→ YOUR OBJECTIVE: Your answer must be every line of the data below that holds the string "potential", copied exactly.

→ RECORDS PROVIDED:
⟨
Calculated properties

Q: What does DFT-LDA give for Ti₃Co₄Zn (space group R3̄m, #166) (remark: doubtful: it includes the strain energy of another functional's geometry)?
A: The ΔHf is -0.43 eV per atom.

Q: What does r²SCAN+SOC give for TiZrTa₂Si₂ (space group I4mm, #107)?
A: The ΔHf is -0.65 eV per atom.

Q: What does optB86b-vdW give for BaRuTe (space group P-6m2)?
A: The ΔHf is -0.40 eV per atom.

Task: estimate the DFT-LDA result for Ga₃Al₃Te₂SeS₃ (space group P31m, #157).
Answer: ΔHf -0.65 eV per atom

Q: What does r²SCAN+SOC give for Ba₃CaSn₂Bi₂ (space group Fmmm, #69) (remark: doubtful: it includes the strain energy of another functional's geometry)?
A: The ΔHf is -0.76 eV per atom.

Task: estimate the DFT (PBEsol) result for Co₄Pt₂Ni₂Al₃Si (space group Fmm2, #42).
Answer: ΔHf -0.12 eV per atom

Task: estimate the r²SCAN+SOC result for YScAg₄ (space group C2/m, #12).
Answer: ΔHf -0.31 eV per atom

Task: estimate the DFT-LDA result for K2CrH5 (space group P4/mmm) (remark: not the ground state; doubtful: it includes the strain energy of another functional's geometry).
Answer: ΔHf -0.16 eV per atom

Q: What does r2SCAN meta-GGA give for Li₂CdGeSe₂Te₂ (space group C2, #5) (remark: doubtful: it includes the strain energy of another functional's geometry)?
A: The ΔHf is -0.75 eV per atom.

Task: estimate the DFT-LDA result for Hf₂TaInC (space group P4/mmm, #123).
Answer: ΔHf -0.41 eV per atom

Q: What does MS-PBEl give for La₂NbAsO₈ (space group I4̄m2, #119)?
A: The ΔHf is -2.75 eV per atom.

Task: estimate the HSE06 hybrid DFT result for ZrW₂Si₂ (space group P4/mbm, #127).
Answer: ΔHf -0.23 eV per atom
⟩
⟨
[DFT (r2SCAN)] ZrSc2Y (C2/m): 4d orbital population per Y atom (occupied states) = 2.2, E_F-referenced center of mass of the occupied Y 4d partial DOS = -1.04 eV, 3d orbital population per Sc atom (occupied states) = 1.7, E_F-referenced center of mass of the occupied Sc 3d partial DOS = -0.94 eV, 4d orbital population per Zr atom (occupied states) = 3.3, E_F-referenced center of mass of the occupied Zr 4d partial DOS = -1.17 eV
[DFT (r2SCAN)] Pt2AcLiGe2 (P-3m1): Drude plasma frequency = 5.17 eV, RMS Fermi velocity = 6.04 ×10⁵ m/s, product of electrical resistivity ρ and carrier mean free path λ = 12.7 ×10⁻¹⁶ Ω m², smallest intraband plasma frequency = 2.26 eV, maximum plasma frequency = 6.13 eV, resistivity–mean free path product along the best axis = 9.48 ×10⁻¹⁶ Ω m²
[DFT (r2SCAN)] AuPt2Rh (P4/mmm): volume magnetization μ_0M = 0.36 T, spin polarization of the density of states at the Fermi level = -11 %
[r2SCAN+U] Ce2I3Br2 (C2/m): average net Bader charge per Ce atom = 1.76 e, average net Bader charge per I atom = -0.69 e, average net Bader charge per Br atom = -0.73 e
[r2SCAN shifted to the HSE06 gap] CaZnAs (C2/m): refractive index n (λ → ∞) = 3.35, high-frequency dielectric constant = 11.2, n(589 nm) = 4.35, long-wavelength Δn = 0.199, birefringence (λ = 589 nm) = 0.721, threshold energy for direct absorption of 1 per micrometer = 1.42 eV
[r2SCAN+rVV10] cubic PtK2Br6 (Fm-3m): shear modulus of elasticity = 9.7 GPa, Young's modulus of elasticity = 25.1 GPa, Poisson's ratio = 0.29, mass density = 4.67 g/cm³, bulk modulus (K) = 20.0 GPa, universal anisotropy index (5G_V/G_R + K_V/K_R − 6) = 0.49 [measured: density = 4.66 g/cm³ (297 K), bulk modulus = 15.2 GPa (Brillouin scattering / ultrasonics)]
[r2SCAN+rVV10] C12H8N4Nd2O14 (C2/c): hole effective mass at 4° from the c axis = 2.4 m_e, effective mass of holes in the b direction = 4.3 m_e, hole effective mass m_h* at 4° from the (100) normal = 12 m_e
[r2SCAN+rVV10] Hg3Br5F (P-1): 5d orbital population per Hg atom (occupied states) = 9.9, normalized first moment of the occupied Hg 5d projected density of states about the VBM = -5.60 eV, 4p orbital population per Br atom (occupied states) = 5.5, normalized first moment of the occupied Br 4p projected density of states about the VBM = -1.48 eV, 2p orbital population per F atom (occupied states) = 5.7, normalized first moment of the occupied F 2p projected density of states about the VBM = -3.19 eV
⟩
⟨
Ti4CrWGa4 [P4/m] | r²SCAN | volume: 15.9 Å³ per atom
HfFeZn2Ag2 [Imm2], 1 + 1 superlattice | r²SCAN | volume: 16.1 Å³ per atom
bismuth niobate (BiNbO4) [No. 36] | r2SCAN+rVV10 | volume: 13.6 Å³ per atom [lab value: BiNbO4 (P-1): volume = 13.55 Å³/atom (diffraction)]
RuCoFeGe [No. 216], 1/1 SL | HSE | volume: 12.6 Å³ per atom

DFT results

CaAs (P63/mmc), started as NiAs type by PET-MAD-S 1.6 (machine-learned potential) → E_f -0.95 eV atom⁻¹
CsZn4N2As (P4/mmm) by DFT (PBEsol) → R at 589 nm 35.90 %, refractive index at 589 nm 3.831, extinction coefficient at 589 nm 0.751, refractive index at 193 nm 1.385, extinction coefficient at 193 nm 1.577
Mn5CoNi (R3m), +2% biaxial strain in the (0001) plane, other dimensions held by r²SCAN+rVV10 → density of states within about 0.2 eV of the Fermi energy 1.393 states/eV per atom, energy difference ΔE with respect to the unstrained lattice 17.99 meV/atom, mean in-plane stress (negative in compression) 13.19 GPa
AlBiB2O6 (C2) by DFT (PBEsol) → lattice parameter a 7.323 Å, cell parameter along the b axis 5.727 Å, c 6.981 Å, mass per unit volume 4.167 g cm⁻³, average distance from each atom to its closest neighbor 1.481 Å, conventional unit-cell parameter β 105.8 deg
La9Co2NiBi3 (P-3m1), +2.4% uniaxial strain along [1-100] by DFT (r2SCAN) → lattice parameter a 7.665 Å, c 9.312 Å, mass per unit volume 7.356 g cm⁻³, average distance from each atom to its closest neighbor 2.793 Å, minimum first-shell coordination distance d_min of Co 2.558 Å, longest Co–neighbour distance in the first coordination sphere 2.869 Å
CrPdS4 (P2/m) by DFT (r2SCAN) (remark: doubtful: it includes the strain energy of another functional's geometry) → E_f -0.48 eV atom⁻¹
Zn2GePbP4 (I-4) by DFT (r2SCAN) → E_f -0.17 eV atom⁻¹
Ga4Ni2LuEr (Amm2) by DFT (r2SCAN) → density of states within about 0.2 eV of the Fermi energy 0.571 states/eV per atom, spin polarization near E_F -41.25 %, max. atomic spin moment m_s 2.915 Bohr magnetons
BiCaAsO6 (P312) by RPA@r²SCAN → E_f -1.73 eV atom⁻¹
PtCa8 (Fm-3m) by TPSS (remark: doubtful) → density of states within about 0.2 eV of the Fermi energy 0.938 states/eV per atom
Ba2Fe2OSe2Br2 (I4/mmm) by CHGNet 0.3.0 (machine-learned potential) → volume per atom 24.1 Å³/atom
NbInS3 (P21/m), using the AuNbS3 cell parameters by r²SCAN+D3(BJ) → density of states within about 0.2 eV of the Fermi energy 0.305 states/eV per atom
⟩
→ FINISHED EXERCISE:
CaAs (P63/mmc), started as NiAs type by PET-MAD-S 1.6 (machine-learned potential) → E_f -0.95 eV atom⁻¹
Ba2Fe2OSe2Br2 (I4/mmm) by CHGNet 0.3.0 (machine-learned potential) → volume per atom 24.1 Å³/atom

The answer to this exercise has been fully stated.